Awards: University of Winnipeg Gold Medal in Geography, Dean's Honor List-Student of Highest Distinction; Academic Proficiency Scholarship, Winnipeg Rh Institute; ESRI Canada GIS Scholarship/Award, ESRI Canada; Brian Evans Memorial Scholarship in Geography; Marcia Anne Faurer/Peter Bennett Memorial Scholarship in Geography; Entrance Scholarship, McBean Foundation; Connor Clark and Lunn Financial Group Scholarship.
How have you helped improve your community?

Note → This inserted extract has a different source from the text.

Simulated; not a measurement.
{"fragment": "BN(CH3)2", "formula": "BC2H6N", "face": "Mo(321)", "about": "Part of a network of reactions for the thermal atomic layer deposition of Mo on itself. The slab was cut from the crystal at rev-vdW-DF2's lattice (a = 3.149 Å), and is 8.2 Å thick, with its lowest 45% of atoms held. It has narrow (110) terraces, between close-packed steps. In rev-vdW-DF2's tests of this slab with Cl, CO and an adatom, a finer k-mesh than the energies' moved an energy of adsorption by up to 0.02 eV (0.9%), a wider cell (where the site was the same) by 0.010 eV (0.5%), and more held layers by 0.007 eV (0.4%), where the percentages are of those energies' mean size.", "method": "Plane-wave PAW DFT. rev-vdW-DF2 made the structures and vibrations, from starts that learned potentials proposed, and r²SCAN+rVV10, optB88-vdW and RPBE are single points on those structures. optB88-vdW is close kin to rev-vdW-DF2, so their agreement shows little, and RPBE has no dispersion, so it binds large fragments too weakly. A star marks what is adsorbed. Each fragment is alone in its cell on a clean face, where a film that grows is crowded and rough. Energies are electronic, with no zero-point energy unless they say so. The slab is Mo66, with its lowest 30 atoms held, in a cell of 1.11 nm² by 25 Å, with a dipole correction. Its k-mesh is 2×2 shifted for structures and 3×3 for energies, which are extrapolated from a Gaussian smearing of 0.2 eV. Each energy had a search for lower electronic states. rev-vdW-DF2's also tested for a magnet, and the other methods have spin only where it found one. Free molecules and solids were relaxed in rev-vdW-DF2 too, in cells and meshes of their own, and each method has one cutoff for them and the slab. Atoms count as bonded within 1.22 times the sum of their covalent radii plus 0.1 Å, and hollows of different stacking aren't told apart.", "search": "The learned potential PET-MAD relaxed 112 starts, which were made by docking it at random sites. It then tried 64 changes to the lowest. Another learned potential relaxed 144 more starts. DFT relaxed 2 of the proposed structures.", "known_errors": ["Against 9 binding energies of H, O and small molecules on Ru, Rh and Ir, derived from measurements, the mean absolute error was 0.33 eV (29% of the mean size) in rev-vdW-DF2, 0.49 (43%) in r²SCAN+rVV10, 0.33 (29%) in optB88-vdW and 0.29 (25%) in RPBE. In rev-vdW-DF2, all of them were too strong. RPBE's error is mostly that of NH₃ and two alkanes, which it binds too weakly or not at all. In rev-vdW-DF2, 7 differences between them of over 0.2 eV (0.61 on average) were 25% off, and 100% had the right sign. So rev-vdW-DF2 missed our pass mark (0.2 eV and 25%, with differences under 50% off and 85% right in sign). Trends between faces are barely tested. No measured case had a halogen, a precursor or a large ligand, or was on Mo or a compound.", "A random 75 early fragments were searched again, about three times as hard and from another seed. In rev-vdW-DF2 that found a state over 0.1 eV lower (3% of a mean formation energy) in 6 of them, by at most 0.8 eV. The larger ones among them had had about 50 to 65 starts on PET-MAD, where later ones have 112."], "formation_energy_eV": {"reaction": "BH3(g) + NH3(g) + 2 CH4(g) → BN(CH3)2* + 4 H2(g)", "rev-vdW-DF2": -1.43, "r²SCAN+rVV10": -1.36, "optB88-vdW": -1.3, "RPBE": -0.01, "range": "1.42 eV, 139% of their mean size (0.13 eV without RPBE)", "signs": "too near zero to tell"}, "in_rev-vdW-DF2": {"bonded": "B to 4 Mo; N to 1 Mo", "bonds_to_the_slab_Å": {"B1–Mo(s)": [2.26, 2.27, 2.38, 2.4], "N2–Mo(s)": [2.3]}, "own_bonds_Å": {"B1–N2": 1.5, "N2–C3": 1.47, "N2–C7": 1.48}, "bader_charge_e": -0.63, "bader_charges_e": {"B1": 0.11, "N2": -1.39, "C3": 0.31, "C7": 0.29}, "work_function_eV": {"clean": 4.45, "with_it": 3.92}, "d_band_centre_of_the_bonded_atoms_when_clean_eV": -0.2, "largest_move_of_a_slab_atom_Å": 0.18, "wavenumbers_cm-1": "78 117 136 212 223 235 255 349 444 452 468 820 983 1007 1068 1109 1126 1231 1369 1387 1407 1428 1431 1447 2829 2901 2910 2973 2993 3016", "poses_and_their_eV_above_it_on_the_structures_mesh": [["B to 4 Mo; N to 1 Mo", 0.0], ["B to 4 Mo; N to 1 Mo", 0.12]], "structure_Å": "B1 0.00 0.00 0.32; N2 -0.37 -0.57 1.66; C3 -1.34 0.19 2.47; H4 -0.83 1.02 3.00; H5 -1.83 -0.46 3.21; H6 -2.10 0.68 1.83; C7 0.72 -1.06 2.53; H8 0.31 -1.75 3.29; H9 1.22 -0.21 3.03; H10 1.46 -1.59 1.92; Mo(s) 0.84 -1.39 -1.44; Mo(s) -1.23 0.50 -1.51; Mo(s) 1.76 1.00 -0.70; Mo(s) -1.13 -2.08 0.10"}, "run_times": ["a search for a fragment's poses with the learned potential PET-MAD (76 atoms): 307 s on 16 vCPUs (AMD EPYC).", "relaxations with a learned potential, and not DFT (76 atoms): 21 s on one shared H100.", "rev-vdW-DF2 relaxation of a slab, 3 runs (66 to 76 atoms): 29 to 488 s each on 16 vCPUs (AMD EPYC, Intel Xeon).", "rev-vdW-DF2 single point on a slab, with a search for lower electronic states, 3 runs (66 to 76 atoms): 16 to 364 s each on 16 vCPUs (AMD EPYC).", "r²SCAN+rVV10 single point on a slab, with a search for lower electronic states, 2 runs (66 to 76 atoms): 117 to 258 s each on 16 vCPUs (AMD EPYC).", "optB88-vdW single point on a slab, with a search for lower electronic states, 2 runs (66 to 76 atoms): 36 to 97 s each on 16 vCPUs (AMD EPYC).", "RPBE single point on a slab, with a search for lower electronic states, 2 runs (66 to 76 atoms): 34 to 118 s each on 16 vCPUs (AMD EPYC, Intel Xeon).", "rev-vdW-DF2 force constants of an adsorbate by finite differences in the DFT code, 2 runs (76 atoms): 599 to 1,220 s each on 16 vCPUs (AMD EPYC, Intel Xeon)."]}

Contributing to the vibrancy and resilience of my community is at the core of my identity. Over the last nine years, I have volunteered with student groups, professional organizations, boards, arts and cultural organizations, citizen science, and environmental scanning projects. These include contributing to the Manitoba GIS Users Group, the Saskatoon Horticultural Society, the Saskatoon Food Council, and Wild About Saskatoon. I have supported the work of a homelessness census in both Winnipeg and Saskatoon, helped lead an outdoor festival that won a local tourism award. I have also contributed to multiple community groups' strategic direction, including the Saskatoon Food Council and the Saskatoon Horticultural Society. As a member of the Gardener Magazine editorial committee, I help choose engaging content and support sustainable gardening practices for a nationally circulated publication. The City of Saskatoon featured me as an environmental leader in the community for a climate change action campaign.
What does it mean to be named one of the Lang Scholars?
Being named a Lang Scholar is an incredible honour. I am also humbled that the selection committee felt my work embodies the values of the Gordon S. Lang School of Business and Economics. I am honoured to be a part of this group of ethical, responsible, and engaged leaders whose work will lead to a more sustainable world. For me, becoming a Lang Scholar is an opportunity to think about what is possible because I see this as a springboard toward my future.
Why did you choose Lang over other business schools?
Lang's M.A. in Leadership program stood out to me because of the unique program design and faculty members with expertise relevant to my leadership interests. Working while completing this program is valuable to me as I grow as a leader. As someone from the non-profit sector, attending a business school with a solid commitment to sustainability and community engagement was also critical in my decision.
At Lang, we are committed to developing leaders for a sustainable world. How do you think business can be used as a force for good?
To me, organizations can be a force for good when their leaders, culture, and context align with society's values and use their influence to advance them. Even the smallest businesses can significantly impact their communities, and it is up to us, as owners, leaders, scholars, and students, to foster positive change. Therefore, it is essential to ground leadership in sustainable, equitable, and ethical practices through education and research. In doing this, Lang is supporting leaders and their organizations with tools to tackle the challenges that face societies.
What skills do you hope to gain during your program?
I am excited to immerse myself in the challenging and rewarding work of studying, researching, collaborating, and writing throughout the program. I am also eager to expand my professional network. But, most of all, I am motivated to enrich my leadership practices through a rigorous academic program.